Although voters approved the tax increase by a 65 percent margin, the special election occurred two weeks after the Pulaski County Quorum Court set 2007 tax rates that were to be paid in 2008.

The Quorum Court didn’t pass another property-tax ordinance within 30 days of the certification of the vote, as state law allows after residents approve a new tax.

Instead, Pulaski County Judge Buddy Villines signed a county order on Jan. 14 amending the library’s tax rate, following the actions of Little Rock city directors who approved an ordinance on Jan. 8, 2008, with the new library millage rate.

The county and library system didn’t have any correspondence dating back to that time showing any concern over whether the tax could be legally collected in 2008, but Roberts said it was a move that attorneys assured him ahead of the election was legal.

Pulaski County’s attorney Karla Burnett said Wednesday that she had no hesitation in 2007 on whether Villines could sign the order to increase the 2007 taxes, resulting in higher bills payable in 2008.
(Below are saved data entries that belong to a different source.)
Simulation summary

amorphous WO3, interstitial Ag, mean over sites by HSE06 (remark: this method failed its lab check; a learned potential made the glass; only 1 of 6 sites gave a value) => Anderson effective correlation energy U for the +2 charge state 0.37 eV
Si40N40O20 glass, Br dopant on an O site, mean over sites by HSE06 (remark: this method failed its lab check in oxides; a learned potential made the glass) => Anderson effective correlation energy U for the 0 charge state -0.45 eV
Sb57Te43 glass (at.%) by r2SCAN+rVV10 (remark: a learned potential made the glass; its conductivities tend to be high) => Cahill-Watson-Pohl minimum thermal conductivity at T = 300 K 0.25 W/m-K, Cahill–Pohl κ_min(T → ∞) 0.25 W/m-K, longitudinal speed of sound 2.31 km/s, v_T 1.25 km/s
amorphous Bi53Ga21Ta18Pb8 oxide by r2SCAN+rVV10 (remark: a learned potential made the glass) => ρ 7.887 g cm⁻³, Young's modulus 53.972 GPa, cation coordination number (mean) 5.171, average bond length d_avg 2.175 Å, ΔE_form -1.861 eV/atom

DFT results

1. Sc2PO (space group R-3m): optB88-vdW density of states within about 0.2 eV of the Fermi level 0.372 states/eV per atom, mean Fermi velocity 5.182 10⁵ m/s
2. rhombohedral scandium bismuth selenide (Sc2BiSe) (space group R-3m): DFT-HSE06 elastic Debye temperature 300.8 K
3. C15 Pt2La: rVV10 volume 21.0 Å³/atom; vs experiment: volume = 19.63 Å³/atom (diffraction)
4. Na2BaSiSe4 (space group I-42m): PET-OMAD-S+D3(BJ) (machine-learned potential) volume 26.0 Å³/atom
Within r²SCAN, the (211) surface of Ti2WB2 [P4/mbm] is found to have a surface energy of 3.15 J/m2.
A (10-1) slab of Cu5O2(AsO4)2 [P-1, #2] was studied in r2SCAN+U, where its surface energy equals 0.65 J/m2.
A (30-31) slab of AcCu3 [P6_3/mmc, #194] was studied in r²SCAN, where its surface energy equals 0.98 J/m2.
Within r2SCAN+rVV10, a (311) slab of Pt2Cd [Fd-3m, #227] is found to have a surface energy of 1.45 J/m2.
Within r²SCAN, a (311) slab of HgAl2S4 [Fd-3m, #227] is found to have a surface energy of 0.51 J/m2.
Within r²SCAN, a (150) slab of ZnInGeAs3 [C222_1, #20] is found to have a surface energy of 0.73 J/m2.
Within r²SCAN, the (103) surface of InGa16Al15As32 [I-42m] (remark: may be polar) is found to have a surface energy of 1.03 J/m2.
Within r²SCAN, a (221) slab of L12 TaIr3 [Pm-3m, #221] is found to have a surface energy of 3.22 J/m2.
A (105) slab of ZrF4 [I4/mmm, #139] was studied in r2SCAN+rVV10, where its surface energy equals 0.32 J/m2.
A (110) slab of SrCa2Ti2O7 [Cmc2_1, #36] was studied in r²SCAN, where its surface energy equals 1.21 J/m2.
A (10-12) slab of ZnHf4N3 [P6_3/mmc, #194] was studied in r²SCAN, where its surface energy equals 2.13 J/m2.
Within r²SCAN, the (100) surface of Ti2ReIn [Fm-3m] is found to have a surface energy of 2.17 J/m2.
The (10-11) surface of P4O9 [R-3c] was studied in r2SCAN+rVV10, where its surface energy equals 0.26 J/m2.
A (012) slab of perovskite LuGaO3 was studied in r²SCAN, where its surface energy equals 1.60 J/m2.
A (100) slab of Ni2SiO4 spinel was studied in r²SCAN (remark: may be polar), where its surface energy equals 2.19 J/m2.
A (0001) slab of Hf3Nb2Ga3 [P6_3/mcm, #193] was studied in r²SCAN, where its surface energy equals 2.28 J/m2.
A (010) slab of K2GeAs2 [Ibam, #72] was studied in r2SCAN+rVV10, where its surface energy equals 0.27 J/m2.
Within r²SCAN, a (201) slab of HfCoSi [Pnma, #62] is found to have a surface energy of 2.40 J/m2.
Within r²SCAN, the (10-13) surface of Ba4Nb2O9 [P63/m] is found to have a surface energy of 0.82 J/m2.
A (312) slab of Hf2Ag [I4/mcm, #140] was studied in r2SCAN+rVV10, where its surface energy equals 1.86 J/m2.
Within r²SCAN, a (20-1) slab of Sr2MgTeO6 [C2/m, #12] is found to have a surface energy of 1.42 J/m2.
A (110) slab of In3GaP4 [P-43m, #215] was studied in r2SCAN+rVV10, where its surface energy equals 0.87 J/m2.
A (010) slab of Ba2ZnAs2 [Ibam, #72] was studied in r2SCAN+rVV10, where its surface energy equals 0.47 J/m2.
A (101) slab of NaBa4Ga2B8O18Br3 [P4_2nm, #102] was studied in r²SCAN, where its surface energy equals 0.85 J/m2.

“We have used that statue before to make corrections to the ordinance,” she said. “It appeared to me by the time the city certified the second millage rate, the first one was just no longer correct.”

Arkansas Code 14-14-904 authorizes the county judge to correct only “clerical errors, scrivener’s errors, or a failure of a taxing entity to report the correct millage rate to the quorum court.”

In court, Burnett made the argument that state law gave Villines the authority to amend tax errors without going to the Quorum Court. The old rate was in error, she claimed, since voters passed a tax increase. Pulaski County Circuit Judge Timothy Fox ruled in favor of the library and county.

But on appeal from property owners, Arkansas Supreme Court justices this month found no such errors in the library’s situation and reversed the Pulaski County Circuit Court judgment. Justices said Villines had no authority to retroactively apply the tax increase to 2007 bills.

Roberts said he finds it ironic that in the long run, property owners could end up paying more in taxes than what they are refunded because of attorney fees and the timing of when the bonds will be paid off.

The $32 million in bond debt will now be paid off a year later, in 2026, and at a greater inflation amount, Roberts surmised.

“That’s not a gain to anybody,” he said.

Sayre, however, sees the outcome differently.

“The amount of money that will be collected by [the library system] over the period will be exactly the same,” he said.

As for the budget cuts, Sayre said, library officials were on notice by mid-2008 that there was a possibility that the taxes they collected for 2007 were illegal.

Sayre said, “If they went ahead and budgeted normally without regard to that suit, then they were probably not carrying out their management responsibilities in a proper or conservative manner.”